Modern magicians can’t afford to take any chances. Steinmeyer notably doesn’t reveal the secrets of any of his own illusions, and though the principles he describes undoubtedly apply to many modern tricks, he doesn’t pass on the specifics. Modern magicians have to scramble for any edge or angle that will keep them in business in an age of television and movies. Egyptian Hall, London’s famous home for daily magic shows, was one of the first places in England to show early moving pictures. Magic tricks were frequently the subjects of these early films, and from this inspiration a new type of illusion emerged, possible only on film, made with photographic effects and careful editing. In an age where digital effects have taken movie magic to new extremes and make the impossible seamlessly real on a daily basis, a magician’s live audience could simply forget to be amazed when a man levitates or a woman walks through a wall. Stage magic and movie magic are not the same, nor do they try to be the same. Audiences and magicians make a grave error by “confusing special effects with illusion, and deception with magic.” Without stooping to bleary-eyed nostalgia, Steinmeyer evokes a time before CGI, when wonder outweighed suspicion and illusions were magical.
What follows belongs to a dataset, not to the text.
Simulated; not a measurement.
{"formula": "LaIn(AsO4)2", "space_group": "I-4", "property": "Pockels effect", "method": {"name": "r²SCAN perturbation theory for χ⁽²⁾, the Raman tensors, the Born charges and the vibrations at Γ, in a clamped cell at 0 K and at low optical frequency", "program": "The DFT code, with our own scripts for combining those by Veithen, Gonze and Ghosez's formula", "known_error": "In our tests on ten bulk crystals with gaps over 1.5 eV in r²SCAN, a main entry was typically 16% from the measured one and 0.6 to 1.3 times it, but three or four times off against films of AlN and GaN, and other entries were rougher."}, "notes": ["r is in Voigt's notation, with x, y and z along a, b and c. Symmetry gives the entries that aren't listed, and all change sign in the inverted crystal.", "Each largest value is over all polarisations of the light and directions of the field. The field's sense, which isn't given, is the one that makes r positive, and its parts' signs follow that.", "A field E changes the refractive index n by −n³rE/2.", "The remaining notes are on the crystal's structure and ground state.", "The gap in r²SCAN is typically 20 to 30% too narrow, by our tests."], "values": {"largest_r_pm_per_V": 1.74, "largest_n3r_pm_per_V": 14.3, "largest_n3r_over_the_permittivity_along_the_field_pm_per_V": 0.86, "of_the_largest_r": {"light_polarised": "at θ = 90° from z and φ = 33° from x", "field": "along c", "electrons_part_pm_per_V": 0.08, "ions_part_pm_per_V": 1.66, "clamped_permittivity_along_the_field": 16.7, "vibrations_that_give_most": [{"frequency_cm-1": 108, "part_pm_per_V": 1.69, "kinetic_energy": "68% on In, 19% on As and 13% on O"}]}, "r_pm_per_V": {"r63": 1.59, "r13": 0.7, "r41": 0.49, "r51": 0.18}, "electrons_parts_pm_per_V": {"r63": 0.05, "r13": 0.09, "r41": 0.05, "r51": 0.09}, "ions_parts_pm_per_V": {"r63": 1.55, "r13": 0.61, "r41": 0.44, "r51": 0.09}, "refractive_indices_for_light_polarised": {"across c": 2.018, "along c": 1.98}}, "structure": {"cell": {"a": 5.015, "c": 11.577}, "sites": [["La", "2a", 0, 0, 0], ["In", "2c", 0, 0.5, 0.25], ["As", "2b", 0, 0, 0.5], ["As", "2d", 0, 0.5, 0.75], ["O", "8g", 0.1339, 0.2489, 0.4194], ["O", "8g", 0.1581, 0.7505, 0.8223]], "relaxed_in": "r²SCAN", "starting_structure": "a calculated one from the Alexandria database"}, "ground_state": {"method": "r²SCAN", "program": "dft", "energy_above_hull_meV_per_atom": 67, "magnetic_order": "none"}, "notes_on_the_results": {"notes": ["The electrons' response keeps r²SCAN's own gap, which is about 2.7 eV on its k-mesh, though a mesh can miss the band edges. The cell is clamped, as above its acoustic resonances, so the part that a piezoelectric strain adds is left out.", "The product n³r is largest for about the same light and field as r.", "The ratio of n³r to the clamped permittivity along the field is largest for about the same light and field as r."]}, "run_times": {"this_property": ["r²SCAN DFPT Raman tensors and χ⁽²⁾ with their ground state (12 atoms, 5×5×5 k-mesh, further k-points of its own for the field's response): 1.8 min on 16 vCPUs (Intel Xeon).", "r²SCAN DFPT Γ-point phonons, permittivity and Born charges with their ground state (12 atoms, 128 k-points, further k-points of its own for the field's response): 54 s on 16 vCPUs (Intel Xeon).", "Together these used 43 vCPU-minutes."]}}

Having read Hiding the Elephant, I will continue to quietly mourn the passing of each new year without a televised prime time magic spectacular. I do not find myself rallying a search party to comb Vegas for David Copperfield, drag him to the nearest television studio, and celebrate his return to glory as he makes the Mall of America disappear. Copperfield, David Blaine, Sigfried and Roy, and many other prominent modern magicians are gifted entertainers, but their tricks are closer in effect to the brusque, graceless gesturing of Houdini’s attempts at magic than the gentle subtlety of Devant. They often fall short of the delicate effect Steinmeyer calls “an art of synchronized intangibles,” which only a select few—Ricky Jay is one—still consistently achieve. It’s hard to divine exactly what it would take for a modern magician to conjure up the same amazement felt by the first audience to see a levitation, but Steinmeyer rekindles the hope that somewhere there’s a small time magician who’s never had a television special, but who can do with a card trick what Leonardo da Vinci could do with a portrait.